Now comes the second part: a person allows the server application to read a specific part of his/her data by adding the webId to the list of allowed parties, how does this server application knows that it can access it? Therefore a front end is needed so that on the moment the person grants the server app’s webId access, a link is stored in the pod of the server application, which is only readible by the server application. Is writable == writeable && readible or only writeable? Because logically we don’t want other persons to see all the data that has the server access to… Is this the right way to approach it?

a bit more visual:

You need an authentication client to login to an Identity Provider, e.g. Inrupt’s solid-client-authn. You need that even if you use solid-file-client which provides high level methods to manage and edit files. The authn logs you in and creates an authenticated fetch method, solid-file-client uses that authenticated fetch to perform various operations.

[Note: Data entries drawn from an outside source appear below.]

First-principles data

We ran an optimally tuned hybrid (PBE-based, with a spin-orbit correction) on Na$_{3}$LiCd$_{4}$Al$_{4}$P$_{8}$ (space group P1) and found that its excess of the minimum direct energy gap over E$_{g}$ as predicted by the optimally tuned hybrid is 0.00 eV. We ran HSE06 on Li$_{3}$V$_{4}$O$_{12}$ (space group P$\bar{1}$) and found that its theoretical minimum vertical gap between the valence and conduction bands is 2.37 eV. We ran r2SCAN+U+rVV10 on a (121)-oriented surface of copper orthoborate (space group I$\bar{4}$) (remark: may be polar) and found that its specific surface energy is 1.1 J/m2. We ran r²SCAN on BiAlSn6O16 (space group Cm) and found that its bulk modulus B is 197 GPa. We ran PBEsol on a (0001)-oriented surface of Zr$_{3}$Mo$_{2}$Ga$_{3}$B (space group P6$_{3}$/mcm) and found that its electron work function is 4.1 eV. We ran r2SCAN+rVV10 on CsHf$_{2}$Zr$_{2}$N$_{5}$ (space group R$\bar{3}$m) and found that its G is 98 GPa and its elastic modulus (E) is 248 GPa. Measurements on Sb2TeSe2 (R3m) find a volume of 28.79 Å³/atom (diffraction). When Sb2TeSe2 (space group Pnma) is calculated with r2SCAN+D4, the mean atomic volume is 30 Å³/atom. We ran r²SCAN on K$_{2}$Li$_{4}$SrGe$_{24}$P$_{24}$ (space group P4/m) and found that its mean atomic volume is 23 Å³/atom. We ran r²SCAN on a (10$\bar{1}$1)-oriented surface of actinium trifluoride (space group P6$_{3}$/mmc) and found that its specific surface energy is 0.7 J/m2. We ran the study of doping limits (r2SCAN, against HSE06's band edges) on NaAg$_{3}$Ti$_{2}$O$_{6}$ (space group C2/m) and found that its p-type doping limit above the VBM is 0.74 eV and its E$_{CBM}$ − E$_{pin}$ for n-type doping is 0.98 eV. We ran a hybrid's calculation of manganese's light (HSE06 ΔSCF on r2SCAN+U's structure, scaled to measurement) on SrYMgTaO$_{6}$ (space group P2$_{1}$) and found that its luminescence energy of divalent manganese is 1.66 eV. We ran r²SCAN on TaIrGe (space group F$\bar{4}$3m) and found that its mass per unit volume is 13.82 g/cm3 and its cohesion energy is 7.02 eV per atom.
DFT results

Compound & Symmetry & Functional & Binding energy of the lowest singlet exciton by the Bethe-Salpeter equation [eV] & Separation of the lowest singlet from the first that isn't dark [meV] & Height of the lowest singlet exciton above the lowest triplet [meV] \\
\hline
Na₂Sr₃(O₂)₄ & C2/c, monoclinic & the Bethe-Salpeter equation (on r2SCAN's bands) & 2.203 & 13 & 1035.5 \\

The flow for application access is not settled at this moment. The docs @Smag0 pointed you to will work for the ESS server. The NSS server uses a different method somewhat explained in the trustedApp section of the document I pointed you to above. Your app needs a WebId for ESS but not currently for NSS.

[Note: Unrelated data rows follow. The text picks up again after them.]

Formula; Space group; Case; expt.; Method; Remark; Result
NbBiRb2O6; Fm-3m; -; -; PBEsol; -; "Poisson's ratio (Hill average) 0.214; longitudinal speed of sound in a polycrystal 6.393 km/s; transverse speed of sound in a polycrystal 3.857 km/s; elastic Debye temperature 527.3 K"
SnTi2Ba3O9; Pmm2; uniaxial strain ε = +4.5% along [010]; -; PBEsol; doubtful; hole mass (harmonic mean over directions) 1.167 m_e
TaKO3; Cmcm; -; -; PBEsol; -; energy relative to the Pnma structure -3.83 meV/atom
NiFeVGe; F-43m; -; -; optB86b-vdW; -; calculated band gap 0.00 eV
Ta2LiNaO6; R3; -; -; SevenNet-l3i5 (machine-learned potential); -; "shear modulus (Hill average) 65.16 GPa; Young's modulus (Hill average) 161.7 GPa; elastic constant C11 194.2 GPa; elastic constant C12 45.51 GPa; elastic constant C13 63.43 GPa; elastic constant C33 204.2 GPa"
Ga2PAs; Cm; -3% biaxial strain in the (100) plane; unstrained GaP0.5As0.5 (alloy, F-43m): band gap 2.05 eV; HSE06@PBE; -; calculated band gap 1.43 eV
anti-Ruddlesden–Popper Ca4As2O; I4/mmm; -; -; PBEsol; -; hole mass (harmonic mean over directions) 0.326 m_e
cubic Si3N4; -; -; band gap 4.85 eV (powder, soft X-ray emission and absorption); MS2; -; calculated smallest direct gap 3.900 eV
YGa2; P6/mmm; -; -; PBEsol; without LO-TO splitting; highest zone-center phonon 275 cm-1
ScB2N3; Fmm2; -; -; r2SCAN+rVV10; -; hole mass (harmonic mean over directions) 1.149 m_e
VHfN2; P-6m2; -; -; PET-MAD-S 1.6 (machine-learned potential); -; "elastic constant C44 161.6 GPa; Poisson's ratio (Hill average) 0.226; longitudinal speed of sound in a polycrystal 7.008 km/s; transverse speed of sound in a polycrystal 4.168 km/s; elastic Debye temperature 637.1 K"
AlGa2PAs2; Imm2; uniaxial strain ε = +1.2% along [001]; -; HSE06@PBE; -; calculated band gap 1.76 eV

DFT results

compound	symmetry	theory	result
AuBiLi2O4	I4/mcm, #140	HSE06	ε_inf 6.67; min ω_opt(Γ) -214 1/cm; wavenumber of the highest vibrational mode at the Brillouin zone center with TO–LO splitting 652 1/cm
(001) ReN3 surface	Pmmn, #59	r2SCAN	γ_surf 0.07 J m-2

Calculated properties

crystal  system  method  substitution energy [eV]
D022 TaAl3  Bi on the Al site (site 1 of 2), 1 in 27  HSE  3.7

One thing incorrect in your diagram is that it shows an app authenticated to a pod server which only happens if the pod server is also an identity server. Basically, you authenticate and get an authenticated WebId from the Identity Provider then use that to access pods from various pod providers. On each pod, the ACL of ACP methods determine what the WebId and App have access to.

So authentication happens at he Identity Provider, while authorization happens at he Pod provider and is controlled by the user.